Unfortunately for the Prime Minister and the country that he “leads” this is not a region where one can fatigue of winning. This is, and always has been, a zone of war. This sad reality was reinforced last weekend on a day trip to the ancient city of Caeseria. While reading the history of the numerous conquests, the many battles and the different empires that have ruled the region, and placing this history in the context of the painfully beautiful ancient ruins, which have been almost totally destroyed and rebuilt time and time again, it struck me that there has never been a time of peace. A time where no threat was imminent; where people could enjoy the magnificent view of the Mediterranean from the steps of the Roman Theatre, could stroll carefree along the cobbled streets, support chariot races at the recently discovered track or bathe in the magnificent bath houses. A time where people could lead a ‘normal life’ without the threat of its being shattered by a battle cry.
In such a region, it seems to me that different rules apply. This was stated by Professor Michael Walzer of the Institute for Advanced Study at Princeton University in an interview on targeted killings in the Jerusalem Report of January 8, 2007. Walzer, with whose political views I am unacquainted, and who I therefore quote tentatively, stated in response to a question as to when targeted killing is justified, that: “Lets take a look at an American example. In November 2002, the United States used a missile fired from an aerial drone to assassinate six al-Qaeda members in Yemen. Now, had this attack taken place in Afghanistan, it would have been seen as an acceptable military operation. Had it happened in Philadelphia, people would have been horrified…The difference between the two cases is the difference between a zone of war and a zone of peace.”
The Middle East, for me, is at present a zone of war, no matter how much we might wish it to be otherwise, and no matter how many painful sacrifices we may be willing to make. With a ceasefire that has not been honoured from its very first day, kassams raining down on the south, weapons no longer being smuggled from Egypt to the Palestinians but shipped openly and with our consent, Iran finally declaring its intent to develop nuclear weapons in the face of UN sanctions (as if that was at any point in doubt) and a peace broker (Egypt), with whom we are meant to be at peace, refusing to conduct negotiations in Israeli territory, this does not seem to me in any way to be a zone of peace.

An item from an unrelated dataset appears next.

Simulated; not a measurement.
{"formula": "HfS2", "space_group": "R-3m", "property": "Seebeck coefficient against doping and temperature", "of": {"carriers": "holes"}, "method": {"name": "Boltzmann equation at a constant relaxation time, on HSE06's bands with spin–orbit coupling, as our own script fitted them to its levels and r²SCAN's", "program": "The DFT code and BoltzTraP2 26.3.1"}, "notes": ["BoltzTraP2 interpolated the bands from 303 k-points that symmetry leaves distinct, and misses further points near the edges by about 2 meV.", "Each mass is that of one parabolic band with as many holes and the same conductivity or Seebeck coefficient.", "The values without an axis are for grains of all orientations side by side.", "While one sign of carrier conducts, the coefficient depends on how the relaxation time changes with energy, and not on its length. The second set of values has scattering in proportion to the density of states, which in doped crystals missed measurements by more, nearly always falling short, and sometimes had the wrong sign.", "The highest power factor is sought among the dopings of 10¹⁷ to 10²¹ per cm³ that give the coefficient the carriers' own sign, and leave the Fermi level within 0.5 eV of the gap.", "Doping only moves the Fermi level in the static crystal's bands, which is crude at 10²¹ per cm³. Phonon drag and polarons are left out, and whether the crystal can be so doped or so heated isn't calculated.", "The remaining notes are on the crystal's structure and ground state.", "The gap in r²SCAN+rVV10 is typically 20 to 30% too narrow, by our tests."], "caution": "Some of these results are doubtful; see the notes after them.", "values": {"net_doping_per_cm3": [1e+18, 1e+19, 1e+20, 1e+21], "seebeck_coefficient_microvolt_per_K": {"300 K": [603, 405, 207, 52], "600 K": [671, 472, 275, 98], "900 K": [714, 516, 318, 133]}, "seebeck_coefficient_with_scattering_by_density_of_states_microvolt_per_K": {"300 K": [594, 395, 195, 32], "600 K": [647, 449, 250, 67], "900 K": [681, 483, 285, 95]}, "seebeck_coefficient_by_axis_microvolt_per_K": {"a": {"300 K": [657, 459, 256, 68], "600 K": [717, 519, 319, 123], "900 K": [756, 558, 358, 162]}, "c": {"300 K": [584, 386, 187, 33], "600 K": [641, 443, 245, 66], "900 K": [676, 478, 280, 90]}}, "conductivity_over_relaxation_time_1e18_per_ohm_m_s": {"300 K": [0.03, 0.3, 3.0, 31], "600 K": [0.03, 0.3, 3.1, 30], "900 K": [0.03, 0.3, 3.0, 29]}, "conductivity_over_relaxation_time_by_axis_1e18_per_ohm_m_s": {"a": {"300 K": [0.011, 0.12, 1.3, 25], "600 K": [0.018, 0.18, 1.9, 26], "900 K": [0.022, 0.22, 2.2, 26]}, "c": {"300 K": [0.066, 0.66, 6.4, 43], "600 K": [0.056, 0.56, 5.4, 40], "900 K": [0.047, 0.47, 4.6, 35]}}, "undoped_seebeck_coefficient_microvolt_per_K": {"900 K": -214}, "undoped_seebeck_coefficient_with_scattering_by_density_of_states_microvolt_per_K": {"900 K": -220}, "undoped_seebeck_coefficient_by_axis_microvolt_per_K": {"a": {"900 K": -571}, "c": {"900 K": 857}}, "undoped_conductivity_over_relaxation_time_1e18_per_ohm_m_s": {"900 K": 0.00026}, "undoped_conductivity_over_relaxation_time_by_axis_1e18_per_ohm_m_s": {"a": {"900 K": 0.0003}, "c": {"900 K": 0.0002}}, "undoped_carriers_of_each_sign_per_cm3": {"900 K": 3600000000000000.0}, "fermi_level_below_the_valence_band_top_eV": {"300 K": [-0.13, -0.07, 0.0, 0.17], "600 K": [-0.29, -0.17, -0.05, 0.15], "900 K": [-0.48, -0.3, -0.11, 0.13]}, "conductivity_mass_in_electron_masses": {"300 K": [0.95, 0.95, 0.94, 0.92], "600 K": [0.93, 0.93, 0.92, 0.93], "900 K": [0.94, 0.94, 0.94, 0.96]}, "seebeck_mass_in_electron_masses": {"300 K": [2.3, 2.3, 2.2, 1.8], "600 K": [2.0, 2.0, 1.9, 1.8], "900 K": [1.8, 1.8, 1.8, 1.7]}, "highest_power_factor_over_relaxation_time_1e10_W_per_m_K2_s": {"300 K": 14, "600 K": 32, "900 K": 52}, "doping_at_that_power_factor_per_cm3": {"300 K": 2e+20, "600 K": 5e+20, "900 K": 8e+20}, "seebeck_coefficient_at_that_power_factor_microvolt_per_K": {"300 K": 159, "600 K": 150, "900 K": 152}, "gap_of_these_bands_eV": 1.8}, "structure": {"cell": {"a": 3.632, "c": 35.655}, "sites": [["Hf", "6c", 0, 0, 0.0824], ["S", "6c", 0, 0, 0.2106], ["S", "6c", 0, 0, 0.3755]], "relaxed_in": "r²SCAN+rVV10", "starting_structure": "a calculated one from the Alexandria database"}, "ground_state": {"method": "r²SCAN+rVV10", "program": "dft", "energy_above_hull_meV_per_atom": 0, "magnetic_order": "none"}, "notes_on_the_results": {"notes": ["The bands are r²SCAN's, corrected by a fit to HSE06's own levels at 56 k-points. Near the edges the fit misses a point that is left out of it by about 6 meV, on average.", "The bands have a gap of 1.80 eV, against a gap of 1.31 eV in r²SCAN with spin–orbit coupling.", "Within 0.3 eV of their top, the valence bands have maxima at Γ (one valley), at Γ (one valley, 0.03 eV lower), at the zone-boundary point k = (0, 0, 1.5) (one valley, 0.09 eV lower), at Γ (one valley, 0.22 eV lower) and further off at other points. Here k is in the reciprocal axes of the conventional cell. Valleys with a barrier of under 15 meV between them count as one.", "The undoped values hang on the gap, and the coefficient above all on the assumption that electrons and holes have the same relaxation time. At 900 K they hold only for a perfect crystal, since a real one's defects can outnumber so few carriers. At 900 K the coefficient can be tens of μV/K off, since the sums count no state over 18 kT from the Fermi level. At 300 and 600 K the gap is too wide for the sums to give them."], "on_the_method": {"known_error": "In our only tests with gaps over 1 eV in r²SCAN, on three oxides and TiCoSb, whose gaps reach 2.2 eV, it fell short of all 14 measured coefficients, typically by a third."}}, "run_times": {"this_property": ["r²SCAN single point, 2 runs (6 atoms): 6 s (100 k-points) and 9 s (338 k-points) on 4 vCPUs (AMD EPYC).", "r²SCAN single point with band energies, 3 runs (6 atoms, 100 k-points): from 6 s (bands at 39 k-points) to 9 s (bands at 61 k-points) on 4 vCPUs (AMD EPYC), summing to 22 s.", "r²SCAN+SOC single point with band energies, 4 runs (6 atoms, 100 k-points): from 8 s (bands at 40 k-points) to 17 s (bands at 141 k-points) on 16 vCPUs (AMD EPYC), summing to 49 s.", "r²SCAN+SOC single point with band energies, 2 runs (6 atoms, 100 k-points): 13 s (bands at 9 k-points) and 16 s (bands at 8 k-points) on 4 vCPUs (AMD EPYC).", "Gaussian-process model of a hybrid's correction to the bands, 4 runs: 1 to 2 s each on 4 vCPUs (Intel Xeon), summing to 5 s.", "HSE06+SOC single point with band energies, 3 runs (6 atoms, 49 k-points, light settings): from 53 s to 61 s (both of those: bands at 15 k-points) on 16 vCPUs (AMD EPYC), summing to 2.8 min.", "BoltzTraP2, band interpolation and Boltzmann transport (6 atoms, 10 bands, 303 irreducible k-points): 5 s on 4 vCPUs (AMD EPYC).", "BoltzTraP2, band interpolation and search for valleys (6 atoms, 10 bands, 303 irreducible k-points): 4 s on 4 vCPUs (AMD EPYC).", "Together these used 63 vCPU-minutes."]}}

Indeed, the only thing that should horrify people in this region is the failure of our government to realise this and act accordingly. Instead of heeding military intelligence and advice, Olmert has brashly removed roadblocks in the West Bank and given many more chances than deserved to a cease fire with no beginning. Our policy of restraint does not make us more moral or more humane in the eyes of the world, for whom we will always be the unjust aggressor. It only serves to strengthen our enemies and offer them time to build up an array of weaponry against us and our civilian populations; and to make life unbearable for the residents of Sderot and other southern towns who fall within the field of the kassam barrage.
With all of the criticism of French forces in Lebanon (who as of November 2006 were given the okay to fire at Israeli Air Force fighter jets flying over Lebanese air space should they feel “threatened”), the question is when will our troops be given similar orders? When will rockets being fired at us and our civilian centres, and nukes being prepared for use against us be a sufficient threat to wake the government from its fatigued slumber? If nothing will do so, then it is time for Olmert and his weak sidekicks to step aside and let a competent and vibrant government, take his place. One who can recognise the threats and act to eliminate them. One that realises that zones of war, as this is, exist under different rules. Rules that we desperately need to apply.